2. “Every reputation that has been obscured by the clouds of reproach, for Christ’s sake, shall be rendered glorious.”
“There will be a resurrection of characters as well as of persons. Every reputation that has been obscured by the clouds of reproach, for Christ’s sake, shall be rendered glorious when the righteous shall ‘shine forth as the sun in the Kingdom of their Father’” (Autobiography 4:253).
3. “Let me be on my guard when the world puts on a loving face, for it will, if possible, betray me as it did my master, with a kiss.”
“Let me be on my guard when the world puts on a loving face, for it will, if possible, betray me as it did my Master, with a kiss. Whenever a man is about to stab religion, he usually professes very great reverence for it” (Morning and Evening, March 25, Morning).
4. “If you will trust yourselves with the Saviour, he cannot betray or deceive your trust.”
“If you will trust yourselves with the Saviour, he cannot betray or deceive your trust. . . . If we can trust him with our souls we have a hold upon him which he will not shake off, but he will bless us – yea, he will bless us eternally” (MTP 24:204).
5. “[Jesus] is a confidant who never can betray us, a friend who never will refuse us.”
“In all trouble send a message to Jesus, and do not keep your misery to yourself. In his case there is no need of reserve, there is no fear of his treating you with cold pride, or heartless indifference, or cruel treachery. He is a confidant who never can betray us, a friend who never will refuse us” (MTP 26:74).
6. “Oh, the joy of having Christ to go to!”
“Oh, the joy of having Christ to go to!
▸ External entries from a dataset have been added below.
crystal  space group  system  method  remark  VBM depth below vacuum [eV]
Si2CGe  Cm  (010) surface, 10.0 Å film  vdW-DF3-opt2  -  4.90
Hf2ZrSnS8 (hafnium zirconium tin sulfide)  C2/m  ultrathin sheet, 1 layer  r2SCAN+D3(BJ)-ATM+SOC  -  6.82
Rb4KF5 (rubidium potassium fluoride)  I4/m  (001) surface plane, 11.1 Å film  r²SCAN  -  6.10
BaGaGeH(11-20) surface  P3m1  10.8 Å film  GGA-PBEsol  -  3.66
Ca2ZnNAs(010) surface  P21/m  7.6 Å film  N12  -  3.47
W2Mo3Se10 (tungsten molybdenum selenide)  -  substitutional tellurium on the selenium site (Te(Se)) (site 2 of 5) in a sheet, 1 in 20  LAK  doubtful  5.29
double perovskite MgLa2ZrO6(010) surface  -  8.6 Å film  GGA-PBEsol  -  5.62
In3NSb2(100) surface  I-4m2  6.3 Å film  HSE  -  4.64
Ba4GeBr4(001) surface  C2/m  10.0 Å film  r²SCAN  -  3.06
ZrS2Br2  -  substitutional chlorine on the bromine site (Cl(Br)) in a sheet, 25% Cl  r2SCAN+D3(BJ)  doubtful: the result may have an error that comes from the set-up or the analysis  6.45
tritin tetroxide (Sn3O4)  P21/c  ultrathin sheet, 1 layer  HSE06+D3  -  5.84
CdZnO2 (cadmium zinc oxide)  Pna21  (010) surface plane, 3.4 Å film  r2SCAN+D3(BJ)-ATM  -  6.41
scandium(III) selenide (Sc2Se3)  -  substitutional lead on the scandium site (Pb(Sc)) in a sheet, 1 in 14  HSE  doubtful  6.73
AlSiP3(001) surface  Pnma  6.1 Å film  HSE  -  5.61
Ga2GeS(110) surface  I-42d  11.9 Å film  GGA-PBEsol  -  4.90
In2BiO5 (indium bismuth oxide)  C2/c  (110) surface plane, 10.0 Å film  GGA-PBEsol  doubtful: the cells may differ in a second way, such as a distortion that only some of them made, so their differences needn't come from the stated change  6.68
Cs2BaI4 (cesium barium iodide)  C2/m  (001) surface plane, 9.3 Å film  r²SCAN  -  5.63
TaTe4I  P-1  ultrathin sheet, 2 layers  r2SCAN+rVV10  -  5.26
BaSrNCl  R3m  (11-20) surface, 11.8 Å film  GGA-PBEsol  -  2.39
FeSb2O6  -  (100) film, about 9 Å thick, with S for the outermost O  HSE  -  5.63
MgCd4S3Se2(11-20) surface  R3m  4.2 Å film  HISS  -  6.87
CdInAsS  R3m  (11-20) surface, 6.3 Å film  r2SCAN+SOC  -  5.58
InP  -  (110) film, about 10 Å thick, with Sb for the outermost P  HISS+SOC  -  4.82
Ga2SSeTe(010) surface  Cm  9.7 Å film  GGA-PBEsol  -  5.41
HgZnO2  R-3m  (11-20) surface, 9.6 Å film  GGA-PBEsol  -  5.50
Ba2CoN2 (barium cobalt nitride)  -  (001)-oriented film, about 13 Å thick (on the ordered crystal's own axes), with C for the outermost N  PBEsol+SOC  -  2.37
SiSn(100) surface  Pnnm  12.0 Å film, hydrogen-capped  r²SCAN  -  4.94
LiLuSTe(11-20) surface  P3m1  6.1 Å film  HISS+SOC  -  5.59
BaAgSF  P4/nmm  (100) surface, 8.4 Å film  BEEF-vdW  -  4.25
Si2Te  Cmcm  sheet, 1 layer  HLE17  -  5.39
lead metastannate (PbSnO3)  C2/m  (100) surface plane, 18.8 Å film  r²SCAN  -  6.70
CdZnS2  P-4m2  (100) surface, 13.8 Å film  DFT-LDA  -  5.97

All other friends will sometimes be unfriendly, and the best of them must part with you at your decease, or you with them when they depart out of this world unto the Father; but your Lord will never, never leave you, he will abide with you, and death shall only draw him nearer, for then you shall see his face, and his name shall be in your forehead, and you shall be with him where he is to behold his glory for ever and ever” (MTP 16:281).
7. “Confidence in man will betray your hopes, but faith in God will enrich you beyond your expectations.”
“It is frightfully easy for the heart to rely upon man, as we know right well! . . . [C]onfidence in man will betray your hopes, but faith in God will enrich you beyond your expectations. May our heart always keep to that – trusting God; trusting in God alone” (MTP 24:392).
8. “Be prepared for anything so long as you can stand fast by him who bought you with his precious blood.”
“Be ready for a bad name; be willing to be called a bigot; be prepared for loss of friendships; be prepared for anything so long as you can stand fast by him who bought you with his precious blood. . . . God give you courage, more and more of it, through faith in himself! May you be willing to put your religion to every proper test, the test of life, and the test of death, too!” (MTP 39:31)
9. “Let us not marvel when we are called to tread the road which is marked by his pierced feet.”
“Our blessed Lord had to endure at its worst the deceit and faithlessness of a favoured disciple; let us not marvel when we are called to tread the road which is marked by his pierced feet” (Treasury of David 3:19).
10. “Let us admire the superlative love of Jesus.”
“Now, then, what shall I say in conclusion, but just this: let us admire the superlative love of Jesus. O love, love, what hast thou done! What hast thou done! Thou art omnipotent in suffering. Few of us can bear pain, perhaps, fewer still of us can bear misrepresentation, slander, and ingratitude. These are horrible hornets which sting as with fire: men have been driven to madness by cruel scandals which have been distilled from venomous tongues. Christ throughout life, bore these and other sufferings. Let us love him, as we think of how much he must have loved us” (MTP 19:131).